Conveniently timed Blu-ray reissues bring out the cynic in us, especially when it comes to a title that has already received the Special Edition treatment in the previous format of choice. But we must give credit where credit is due: the Blu-ray releases of “Toy Story” and “Toy Story 2” are so well worth the upgrade that we kind of hate them for it. Fine, damn it, take our money. Again.
The best thing about these Blu-ray/DVD combo sets is a small thing, but an important one: All of the new bonus features appear on both types of media. Some studios only give the goods to the Blu-ray converts, but Disney clearly realizes that for many families, buying the latest technology is not their top priority, so good for them for making all of the new extras available on both formats.

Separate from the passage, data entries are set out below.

Crystal, Space group, Case, Method, Remark, Result
Al2 Cu2 Po1 S3, C2, sulfur monovacancy, ML-r2SCAN with HSE06 band edges, further charges may be stable, transition level above valence band (0/-1) 1.5 eV
Ge3 Hf1 N24 Si14, Pmn21, nitrogen monovacancy, ML-r2SCAN with HSE06 band edges, further charges may be stable, transition level above valence band (0/-1) 3.2 eV
Ba1 Cr1 I1 O6, P312, -, ML-r2SCAN+U and HSE06, -, static permittivity 10
antimony(0001)/zirconia(110) (polar orthorhombic hafnia structure) stack, -, -, ML-r2SCAN+rVV10 with HSE06 band edges, -, electron barrier 2.8 eV
As2 Cs2 Ni6 O21 S1 Si2, P4/m, -, ML-r2SCAN meta-GGA, -, predicted band gap 1.8 eV
Be3W/amorphous zirconia interface, -, -, ML-r2SCAN meta-GGA, a learned potential made the glass, unrelaxed work of separation 3.4 J/m²
Cs2 F6 Yb1, P-62m, -, ML-r2SCAN meta-GGA, -, energy of formation -3.3 eV/atom
Al2 Ga1 Hf2 N3 O4, R-3m, -, ML-r2SCAN meta-GGA, -, hole mass 1.1 m_e
amorphous 41.8Ta2O5·29.8WO3·28.4TiO2, -, -, ML-r2SCAN meta-GGA, a learned potential made the glass, static dielectric constant 18
BiFeBr4, P4/nnc, (201) surface, ML-r2SCAN meta-GGA, -, ionization energy 5.9 eV
amorphous 85.4SiO2·10.4GeO2·4.2B2O3, -, -, ML-r2SCAN meta-GGA, a learned potential made the glass, static dielectric constant 3.9
CsCl-type thallium chloride (110)/orthorhombic lanthanum yttrium oxide (100), -, -, ML-r2SCAN+rVV10 with HSE06 band edges, -, valence offset (film less substrate) 0.5 eV
Al1 Cu1 O2, R-3m, hydrogen in an interstitial position, ML-r2SCAN with HSE06 band edges, further charges may be stable, transition level above valence band (0/-1) 2.5 eV
Cu2 Ta1(001) surface, Cmcm, -, ML-RPBE, -, adsorption energy of CO by RPBE -1.3 eV
Ga3 O18 Pb2 Sr4 Ta3, Imm2, -, ML-r2SCAN meta-GGA, -, predicted band gap 3.8 eV
Cl1 F4 K1, I4/mcm, -, ML-r2SCAN meta-GGA, -, electronic permittivity 2.2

And man, are those extras fun. There are two new features created for these sets. “Paths to Pixar” highlights the efforts of people on the technical side and what it was that led them to doing what they do for a living, but the “Studio Stories” bits are the crown jewels. Various Pixar staffers tell stories about the studio’s early days (our favorite is the one involving the scooter races), put to simple but highly amusing black & white animation. Each movie also has its own sneak peek into the upcoming “Toy Story 3,” though the feature on the “Toy Story 2” set which highlights the new characters is the superior of the two.
Both sets feature newly recorded audio commentaries. The commentary for “Toy Story” features the Pixar All-Stars, namely John Lasseter, Andrew Stanton, and Pete Docter (Oscar winners all). The commentary for “Toy Story 2” includes Lasseter, Stanton and Lee Unkrich, who makes his directorial debut with “Toy Story 3.” There is a heartbreaking piece dedicated to Joe Ranft, who passed away during the production of “Cars” in 2005, but the one extra that will have people buzzing is the Black Friday piece, where Lasseter introduces the rough version of “Toy Story” that nearly killed Pixar. It’s fascinating to watch because, well, there’s no other way of saying it: it’s mean.
Lastly, the Blu-ray editions include all of the DVD extras from the 2005 reissue of the “Toy Story” movies, so anyone who bought those versions does not need to keep them. These sets were thoughtfully considered and well done, but that’s what one would expect from the best movie studio in Hollywood.